RESIDENTS in West Sussex will see their first rise in council tax bills in six years after councillors voted through £18 million of cuts.

Band D home residents will see their bills rise by £45.90 per year from April after 42 councillors of 67 present voted in favour of the budget proposals yesterday afternoon after more than three hours of debate.

Twenty-five councillors abstained from the vote proposing the 3.95 per cent council tax rise including two Conservative members.

Ukip councillors blamed the need for £42 million of savings over two years on "the savagery of Westminster" while Conservative councillor Janet Mockridge warned residents could not afford the rise.

Council leader Louise Goldsmith said she was requesting the council tax rise with a “heavy heart and clear head”.

The council administration was accused of "dithering" after failing to include in 2016/17 spending plans £6.2 million given to the authority by central government only this month.

Labour group leader Sue Mullins said it was important that the council spent the money George Osborne had retrieved before the government clawed it back.

But finance lead Cllr Jeremy Hunt said a more cautious approach was required with a decision to be made in April to avoid the council "spending in haste and repenting at leisure".
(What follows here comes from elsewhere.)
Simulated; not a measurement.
{"formula": "MgRuRhSb", "space_group": "F-43m", "property": "band gap", "method": {"name": "HSE06, without phonons or spin–orbit coupling, but for the values that name the coupling", "program": "dft", "known_error": "In our tests HSE06 closed several narrow gaps, of up to 0.3 eV, and an optical one of 0.75 eV. A zero can also be false where the real crystal has a lower symmetry."}, "values": {"band_gap_eV": 0.0, "band_gap_with_spin_orbit_eV": 0.0}, "structure": {"cell": {"a": 6.267}, "sites": [["Mg", "4a", 0, 0, 0], ["Ru", "4c", 0.25, 0.25, 0.25], ["Rh", "4d", 0.75, 0.75, 0.75], ["Sb", "4b", 0.5, 0.5, 0.5]], "relaxed_in": "r²SCAN", "starting_structure": "a calculated one from the Alexandria database"}, "ground_state": {"method": "r²SCAN", "program": "dft", "energy_above_hull_meV_per_atom": 59, "band_gap_eV": 0.0, "band_gap_with_spin_orbit_eV": 0.0, "magnetic_order": "none"}, "notes_on_the_results": {"notes": ["When HSE06 is made self-consistent with spin–orbit coupling, there is still no gap."]}, "run_times": {"this_property": ["HSE06 single point with band energies (4 atoms, 6×6×6 k-mesh, bands at 4 k-points): 12 s on 16 vCPUs (AMD EPYC).", "r²SCAN+SOC single point with band energies (4 atoms, 432 k-points, with a search for the band edges over many further k-points): 17 s on 4 vCPUs (AMD EPYC).", "HSE06+SOC single point with band energies (4 atoms, 6×6×6 k-mesh, bands at 2 k-points): 54 s on 16 vCPUs (AMD EPYC).", "Together these used 19 vCPU-minutes."]}}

An amendment by Liberal Democrat group leader Dr James Walsh to spend half of the new funding on pothole repairs, raising the “absurdly” low £10,000 safer routes to school budget and improving the “third world” rural roads was defeated.

Cllr Hunt moved to allay fears by party colleague Steve Waight that a 3.95 per cent rise would be the norm for the next three years after the rise was included in future projections up to 2020.

He said the rise was done "not happily, not glibly and not without soul searching".

Cllr Goldsmith said: "I would prefer not to do 3.95 per cent but that is better than the options if we didn’t."

Cllr Mullins described the council's administration as "obedient poodles" of the Government whose policy of council tax freezes had been "turned on its head" while Cllr Walsh said £160 million cuts already made had damaged adult social care, rural bus services and the “abolition of meaningful youth services”.

Ukip group leader Mike Glennon said he was disgusted that the Conservative government was passing on its “crass inability” to deal with the national debt on to local authorities.

He said: "We need to honour our social and moral responsibilities so I won’t oppose this budget.

"But because I deplore the cowardice and ineptitude of the Tory party in Westminster and here I will not support this budget."